For Google's AI features, the retrieval step is a search of the core index. The same index that powers blue links. Google is explicit about this: AI Overviews and AI Mode are built on top of Search, drawing from the regular index rather than some parallel AI corpus, as laid out in its AI features optimization guidance.

So the chain is: your page gets crawled, it gets indexed, and when a relevant query fires, it becomes a candidate document the model can retrieve and quote. If you are not in the index, you cannot be retrieved. If you cannot be retrieved, you cannot be cited. Everything downstream depends on that first link in the chain.

Query fan-out: one question becomes many

Here is the part that explains why AI answers feel broader than a single search result.

When you type a question into AI Mode, Google does not run that one query and stop. It uses a technique called query fan-out: it generates a cluster of related sub-queries and fires them concurrently, then gathers candidate sources across all of them.

Say you ask "is a standing desk worth it for back pain". Behind the scenes the fan-out might also search for the health evidence on standing while working, the downsides of standing too long, how sit-stand desks compare, and what physiotherapists recommend. Each of those mini-searches pulls its own set of pages from the index. The AI answer is stitched together from the strongest sources across the whole fan.

The practical consequence: you are not competing for one keyword anymore. You are competing to be the clearest, most retrievable answer to any of the sub-questions hiding inside a broader one. A page that cleanly answers one specific facet, with that facet stated plainly in a heading and resolved in the paragraph below it, is exactly the kind of source a fan-out branch lands on.

So what actually makes you eligible

Strip away the jargon and eligibility comes down to three plain conditions. None of them are new.

  • You are indexed. Google has to be able to crawl the page and add it to the index. Check with the site: operator (site:yourdomain.com/your-page) to confirm a page is in there. If it is not indexed, none of the rest matters.
  • You are helpful. The page genuinely answers the question a real person asked, written for people rather than to game a ranking. This is the same who/how/why standard Google applies to all content.
  • You are well-structured.

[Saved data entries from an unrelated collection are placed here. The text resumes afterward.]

| formula | theory | remark | result | measured |
|---|---|---|---|---|
| GaN channel with an a-Mg$_{0.7}$Dy$_{0.3}$O$_{1.15}$ dielectric | r²SCAN | a learned potential made the glass | ρ (insulator) 5.040 g/cc; optical permittivity of the dielectric 3.250 | - |
| LaGa$_{2}$(10-12) on a NbRh$_{3}$(100) substrate | r²SCAN+rVV10 | - | W$_{sep}$ 3.76 J/m^2; minimum distance across the interface d$_{min}$ 2.44 Å; contact potential difference Φ(LaGa$_{2}$) − Φ(NbRh$_{3}$) -0.58 eV | - |
| Ag$_{3}$Al/a-HfSiO$_{4}$ interface | r²SCAN | a learned potential made the glass; this method failed a lab check: effective work function on HfO₂ | effective work function (EWF) 4.126 eV | - |
| 4H-SiC channel with an a-Mg$_{2}$Sc$_{2}$O$_{5}$ dielectric | r²SCAN with hybrid band edges | a learned potential made the glass; this method failed a lab check: barrier for electrons | electron barrier height 0.467 eV | - |
| P6/mmm NbAu2(10-10) on P42/mmc PtS(112) | r²SCAN+rVV10 | this method failed a lab check: work of separation | W$_{sep}$ 3.39 J/m^2 | - |
| TmAu(110) on a ScAlO$_{3}$(100) substrate | r²SCAN+rVV10 | this method failed a lab check: work of separation | W$_{sep}$ 2.25 J/m^2 | - |
| Pt(111)/AlF$_{3}$(11−20) interface | r²SCAN+rVV10 with HSE06 band edges | - | Schottky barrier to the conduction band 2.47 eV | - |
| β-(Al$_{0.125}$Ga$_{0.875}$)$_{2}$O$_{3}$–β-Al$_{0.25}$In$_{0.25}$Ga$_{1.5}$O$_{3}$ heterointerface, pseudomorphic on β-Ga$_{2}$O$_{3}$(−201) | a dielectric-dependent hybrid with spin–orbit coupling | - | conduction band discontinuity ΔE$_{c}$ (positive if higher in β-Al$_{0.25}$In$_{0.25}$Ga$_{1.5}$O$_{3}$) -0.091 eV; computed band gap E$_{g}$ of β-(Al0.125Ga0.875)2O3 5.247 eV; computed band gap E$_{g}$ of β-Al$_{0.25}$In$_{0.25}$Ga$_{1.5}$O$_{3}$ 5.051 eV | - |
| Cu(111) on a Ba$_{3}$V$_{2}$O$_{8}$(0001) substrate | r²SCAN+rVV10 | this method failed a lab check: work of separation | W$_{sep}$ 0.41 J/m^2 | - |
| CuInSe$_{2}$(101)/ZnSnAs$_{2}$(101), fit 2 | r²SCAN+rVV10 | this method missed its lab check | valence band discontinuity ΔE$_{v}$ (positive if higher in CuInSe$_{2}$) -0.06 eV; conduction band discontinuity ΔE$_{c}$ (positive if higher in CuInSe$_{2}$) -0.32 eV | - |
| GaAsSb (50% Sb)–InAlAs (50% In) heterointerface, pseudomorphic on In$_{0.5}$Ga$_{0.5}$As(001) | HSE06 with spin–orbit coupling | - | conduction band discontinuity ΔE$_{c}$ (positive if higher in In$_{0.5}$Al$_{0.5}$As) 0.009 eV; valence band discontinuity ΔE$_{v}$ (positive if higher in GaAs$_{0.5}$Sb$_{0.5}$) 0.679 eV; computed band gap E$_{g}$ of GaAs$_{0.5}$Sb$_{0.5}$ 0.759 eV; computed band gap E$_{g}$ of In$_{0.5}$Al$_{0.5}$As 1.448 eV | - |
| PtSTe/PtTeSe heterobilayer | r²SCAN+rVV10 with HSE06 band edges | this method failed a lab check: barrier for holes | valence band discontinuity ΔE$_{v}$ (positive if higher in PtTeSe) -0.429 eV | - |
| GaP(111)B/AlP(111)A, fit 3 | HSE06 | not checked against measurements | valence band discontinuity ΔE$_{v}$ (positive if higher in GaP) 0.60 eV; conduction band discontinuity ΔE$_{c}$ (positive if higher in GaP) 0.56 eV | the interface of AlP with GaP (zincblende): valence band offset 0.55 eV (GaP's edge is the higher) |
| P-6m2 WC(10-10) on P-3m1 Rb2PtC2(10-10) | r²SCAN+rVV10 with HSE06 band edges | this method failed a lab check: a barrier's change between two metals on one substrate | Schottky barrier to the conduction band 1.39 eV; Schottky barrier to the valence band 0.10 eV | - |
| InP(110)/Te$_{2}$O$_{5}$(001) | r²SCAN+rVV10 with HSE06 band edges | - | valence band discontinuity ΔE$_{v}$ (positive if higher in InP) 2.00 eV; conduction band discontinuity ΔE$_{c}$ (positive if higher in InP) 0.05 eV | - |
| Si(111)/NaNO$_{3}$(0001) | r²SCAN+rVV10 with HSE06 band edges | - | valence band discontinuity ΔE$_{v}$ (positive if higher in Si) 3.34 eV; conduction band discontinuity ΔE$_{c}$ (positive if higher in Si) -0.68 eV | - |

Headings that mirror the questions people ask, real selectable text instead of images of text, direct answers placed right under the question. This is what makes a page easy to retrieve and easy to quote.

That is the whole eligibility test. It is SEO. Google has said as much: for its AI features, optimizing is not a separate discipline, it is being indexable, helpful, and clearly structured. Our guide to getting found by AI search walks through how to put each of these in place.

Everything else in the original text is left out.